The types tend to move in predictable ways. Communist or authoritarian regimes often begin as revolutionary populist movements, and become technocratic or at least bureaucratized by party elites (Cuba, North Korea). Taiwan and South Korea were authoritarian, but with relatively liberal economies, and moved toward democracy. As the title suggests, Tucker is interested in the tensions in countries that are democratic, but which devolve into illiberal populism (Argentina). To gain power, populist movements must break the existing institutions and dissolve the constitutional systems of checks and balances that all liberal societies have in some form.

The triumphalism of the “end of political history” period of the 1990s and early 2000s, where it was taken for granted that everyone wanted liberal democracy and would embrace it without question, is ebbing fast. Illiberal institutions, driven by populisms of the left and the right, are growing in size and strength in Brazil, Hungary, India, Poland, and Turkey, and possibly in the United States.

Tucker is quite fair to what scholars in North America and Europe call the “public choice tradition”: he ignores absolutely all of it. Remarkably, nearly 10% of the total references in the book are to works written by Tucker himself. Not even William Riker’s 1982 book, Liberalism against Populism: A Confrontation between the Theory of Democracy and the Theory of Social Choice (San Francisco, CA: W.H. Freeman) is referenced.

This is unfortunate, because in some ways Tucker’s point is that we know quite a lot about how institutions and constitutions work. Populist, illiberal governments, whether authoritarian or democratic, tend to be unstable (for reasons Riker demonstrated forty years ago). The hope is that this populist paroxysm will be brief, and that liberal institutions can be rebuilt. Tucker is more hopeful that liberal policies will carry the day, including education and wealth redistribution, robbing populist movements of the fuel they need to burn things down.

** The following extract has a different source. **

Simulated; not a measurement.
{"formula": "C14H6S4", "space_group": "C2/c", "property": "relaxed structure and formation energy", "method": {"name": "r²SCAN+rVV10", "program": "dft", "known_error": "On molecular and organic crystals with hydrogen in our tests, none with a Hubbard U, it put 14 formation energies 0.1 eV per atom below their measured enthalpies, and made volumes 5% too small, on average. Its competing phases and elements may have used any of our builds. Put on one zero, their energies agreed within 0.13 meV per atom in nine of ten, but about one magnetic run in fifty ended in another state."}, "notes": ["The hull is built from a list of measured and predicted phases of these elements, in the same method. Most of those were relaxed by a learned potential and then loosely by DFT, which in a few left the potential's cell as it was.", "The formation energy leaves out zero-point energy, which matters with so much hydrogen.", "The cohesive energy is relative to free atoms, and not to free molecules.", "An organic compound can lie far above the hull and still keep, since its bonds change only over high barriers.", "The groups are judged by their atoms' distances, and leave out bonds to metals.", "A label such as C1 counts that element's sites, in the structure's order.", "The formation energy is relative to graphite, H₂ molecules and orthorhombic S₈.", "Our list of phases has no other structure of this formula, so none was compared.", "In a crystal of molecules, the gap in r²SCAN+rVV10 was typically 35 to 45% narrower than by G₀W₀ in our tests."], "structure": {"cell": {"a": 18.337, "b": 4.309, "c": 14.78, "beta": 95.96}, "sites": [["C", "8f", 0.0273, 0.0728, 0.4155], ["C", "8f", 0.0394, 0.1939, 0.0632], ["C", "8f", 0.0658, 0.1188, 0.9785], ["C", "8f", 0.09, 0.3937, 0.1143], ["C", "8f", 0.1516, 0.4693, 0.0719], ["C", "8f", 0.1768, 0.2648, 0.7059], ["C", "8f", 0.2013, 0.3328, 0.6237], ["H", "8f", 0.0481, 0.1292, 0.3514], ["H", "8f", 0.2031, 0.1196, 0.7592], ["H", "8f", 0.2521, 0.2442, 0.6026], ["S", "8f", 0.094, 0.4372, 0.7199], ["S", "8f", 0.1506, 0.2921, 0.9662]], "relaxed_in": "r²SCAN+rVV10", "before_relaxation": {"source": "a measured one from the Crystallography Open Database", "space_group": "C2/c", "cell": {"a": 18.468, "b": 4.39, "c": 14.98, "beta": 96.04}, "sites": [["C", "8f", 0.0263, 0.0669, 0.4161], ["C", "8f", 0.0393, 0.1879, 0.0625], ["C", "8f", 0.0647, 0.1195, 0.9783], ["C", "8f", 0.09, 0.386, 0.1132], ["C", "8f", 0.1504, 0.4629, 0.0712], ["C", "8f", 0.1761, 0.2808, 0.7036], ["C", "8f", 0.1999, 0.343, 0.6226], ["H", "8f", 0.0438, 0.1104, 0.3615], ["H", "8f", 0.2015, 0.1579, 0.7468], ["H", "8f", 0.2428, 0.2683, 0.6036], ["S", "8f", 0.0943, 0.4526, 0.7181], ["S", "8f", 0.1487, 0.294, 0.9658]]}}, "values": {"formation_energy_eV_per_atom": 0.116, "energy_above_hull_meV_per_atom": 196, "cohesive_energy_eV_per_atom": 5.48, "band_gap_eV": 2.29, "gap_is_direct": false, "least_direct_gap_eV": 2.34, "density_g_per_cm3": 1.73, "volume_Å3_per_atom": 12.1, "magnetic_order": "none", "covalent_groups_of_non_metals_per_formula_unit": {"C14H6S4": 1}, "dimensions_of_bonding": 0, "is_polar": false, "nearest_neighbours_Å": {"C–H": 1.08, "C–C": 1.37, "C–S": 1.72}, "neighbours": {"C1 and C7": "1 H at 1.08 Å and 2 C at 1.37 to 1.41 Å (C–C–C 111 to 118°)", "C2": "3 C (1 at 1.40 and 2 at 1.42 Å)", "C3, C4 and C5": "2 C at 1.38 to 1.42 Å (114 to 122° apart) and 1 S at 1.72 to 1.75 Å", "C6": "1 H at 1.08 Å, 1 C at 1.37 Å and 1 S at 1.72 Å (C–C–S 113°)", "H1, H2 and H3": "1 C at 1.08 Å", "S1 and S2": "2 C at 1.72 to 1.75 Å (91 to 92° apart)"}, "lowest_mixture_of_other_formulas": [{"formula": "C", "share_of_atoms": 0.521}, {"formula": "CH4", "space_group": "I-43m", "share_of_atoms": 0.312, "formation_energy_eV_per_atom": -0.258, "structure_is_from": "the Materials Project"}, {"formula": "S", "share_of_atoms": 0.167}], "energy_above_that_mixture_meV_per_atom": 196}, "measured": ["Measured at 298 K: a = 18.468 Å, b = 4.390 Å, c = 14.980 Å and β = 96.04° (Iijima et al., ACS applied materials & interfaces, 2018; COD 4515429). The relaxed volume is 3.8% smaller. In the measured cell, the relaxed fractional coordinates put every atom but H within 0.08 Å of its measured place, and every H within 0.25 Å. A measured place of H is often rough, above all where it was found with X-rays, which hardly see H and put it too near the atom that it is bonded to.", "Measured: volume 12.58 Å³/atom (298 K, diffraction)."], "notes_on_the_results": {"notes": ["DFT reaches this structure both by itself and after a learned potential has taken the relaxation's first steps. No distortion of lower symmetry was looked for, except any that an order of spins or orbitals brings, so the crystal may be unstable against one.", "The strongest bonds, judged by their lengths, form separate C₁₄H₆S₄ groups, and the shortest contact between those is C–H at 2.64 Å. Between atoms other than H it is C–C at 3.43 Å.", "No moments survive from a start with parallel spins.", "The band gap is indirect, from the zone-boundary point k = (0.5, 0.5, 0) to Γ. The least direct gap lies at the zone-boundary point k = (0.5, 0.5, 0). Here k is in the reciprocal axes of the conventional cell."]}, "run_times": {"relaxation_and_ground_state": ["The learned potential PET-MAD, first guess at the structure, which DFT may not use (48 atoms): 28 s on 4 vCPUs (AMD EPYC).", "r²SCAN+rVV10 single point, 2 runs (48 atoms, spin-polarised): 12 s (20 k-points) and 14 s (25 k-points) on 16 vCPUs (AMD EPYC).", "r²SCAN+rVV10 relaxation, 4 runs (48 atoms): from 12 s (15 k-points, 5 steps) to 25 s (25 k-points, 12 steps) on 16 vCPUs (AMD EPYC), summing to 70 s.", "r²SCAN+rVV10 single point with band energies, 2 runs (48 atoms, 20 k-points): 12 s (bands at 28 k-points) and 19 s (bands at 64 k-points) on 16 vCPUs (AMD EPYC).", "Together these used 36 vCPU-minutes."]}}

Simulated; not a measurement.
{"formula": "ScCuSn", "space_group": "P6_3mc", "property": "optical response and colour of a metal", "method": {"name": "r²SCAN", "program": "dft", "known_error": "In our tests on 21 metals, its reflectance near 633 nm missed the measured one by 4 percentage points in the median, but by 19 to 28 in copper, TiN and AuAl₂, and in an earlier test by 38 in VN."}, "notes": ["The spectrum is that of independent particles, without local fields or spin–orbit coupling. The free electrons' damping isn't calculated, but taken as 0.1 eV. The transitions between bands are smeared by 0.1 eV, and their lifetimes, which would smooth peaks and dips, are left out.", "A reflectance is a flat surface's at normal incidence, and the colour is that of its mirror reflection in daylight. They and ε are means over polarisations. The film is free-standing and has that mean ε, and the sunlight is AM1.5G. The sphere is far smaller than the wavelength, and a value for a range is a mean over photon energy.", "r²SCAN puts the filled d bands of Cu too high, so any transitions from them begin too low, in a true metal by some tenths of an eV.", "The lowest plasmon is taken as the first energy at which ε₁ rises through zero with an ε₂ under 2, or under 5 if that zero is sharp. The strongest peak of energy loss can lie far higher. Over 8 eV ε₁ often grazes zero, so the plasmon can be many eV wide, and another zero could have counted. Its energy hasn't been tested against measurement."], "values": {"unscreened_plasma_energy_of_free_electrons_eV": 1.98, "least_unscreened_plasma_energy_over_polarisations_eV": 1.39, "polarisation_of_plasmon_and_onset": "across c", "lowest_plasmon_eV": 14.04, "interband_onset_eV": null, "reflectance_percent": {"450 nm": 46, "550 nm": 53, "633 nm": 60, "650 nm": 59}, "permittivity_at_633_nm": {"ε1": 3.9, "ε2": 34}, "interband_ε2": {"0.5 eV": 1.9, "0.75 eV": 10, "1 eV": 21, "1.25 eV": 16, "1.5 eV": 15, "2 eV": 31, "3 eV": 13, "5 eV": 11}, "colour_CIELAB": {"L*": 78, "a*": 3, "b*": 7, "C*": 8}, "sunlight_absorbed_by_an_opaque_piece_percent": 49, "daylight_through_a_10_nm_film_percent": 21, "width_of_hyperbolic_range_eV": 0.03, "absorption_of_a_small_sphere_in_water_um2_per_um3": {"400 to 700 nm": 13, "700 to 1350 nm": 2.8}, "mean_interband_ε2_from_800_to_2500_nm": 14}, "structure": {"cell": {"a": 4.379, "c": 6.893}, "sites": [["Sc", "2a", 0, 0, 0], ["Cu", "2b", "1/3", "2/3", 0.1644], ["Sn", "2b", "1/3", "2/3", 0.7684]], "relaxed_in": "r²SCAN", "starting_structure": "a calculated one from the Materials Project"}, "ground_state": {"method": "r²SCAN", "program": "dft", "energy_above_hull_meV_per_atom": 18, "magnetic_order": "none"}, "notes_on_the_results": {"notes": ["The free electrons' plasma energy is 1.98 eV (2.2 across c and 1.4 along c). The plasmon is given for light polarised across c, where the crystal conducts best. That polarisation's ε₁ first rises through zero at 0.40 eV, but with an ε₂ of 9.2 that is too damped to count as a plasmon. The lowest zero that is sharp, or has little loss, is the plasmon at 14.04 eV.", "Up to 8 eV, the mean ε₂ of the transitions between bands has local peaks of 22 at 1.0 eV and 37 at 1.9 eV. For light polarised across c, the ε₂ of the transitions between bands is already over 1 at 0.3 eV, the lowest energy that is looked at, so no onset is given. A clear window, in which it stays under 1 just above the plasmon, is looked for only where the plasmon lies under 5 eV.", "At 633 nm, depending on the polarisation, it reflects 57% across c and 65% along c, a contrast of 9 points by the unrounded values.", "The absorption of a small sphere of it in water has no strong, clear peak between 0.5 and 5 eV, but rises to 50 μm² per μm³ by 5 eV. The sphere's plasmon needs ε₁ near −3.5 and a small ε₂.", "From 1.99 eV to 3.07 eV, ε₁ is negative for one polarisation and positive for another, and that is the widest of several such stretches. But to count as hyperbolic it has to be larger in size than ε₂ in both, and no such range is 0.05 eV wide. Within that stretch it comes nearest at 2.40 eV, where ε is 3.6 + 16i across c and −4.0 + 18i along c.", "The remaining notes are on the crystal's structure and ground state.", "The crystal lies 18 meV per atom above another structure of this formula, one built by analogy with a form of ScAuSn, in space group F-43m."]}, "run_times": {"this_property": ["r²SCAN single point with independent-particle optics (6 atoms, 700 k-points, 89 bands, k·p interpolation between the k-points): 54 s on 4 vCPUs (AMD EPYC)."]}}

Democracy against Liberalism is in some ways a book of its specific time, advancing no large themes and revealing no surprising truths that will lead to it being read twenty years from now. And it is not informed by the literature on why liberal constitutions have produced stability and prosperity in places where liberalism thrives. Still, it’s worth reading, because Tucker is able to synthesize the myriad apparently unrelated events in many nations, and give it some coherence as a way of understanding larger trends. I recommend it.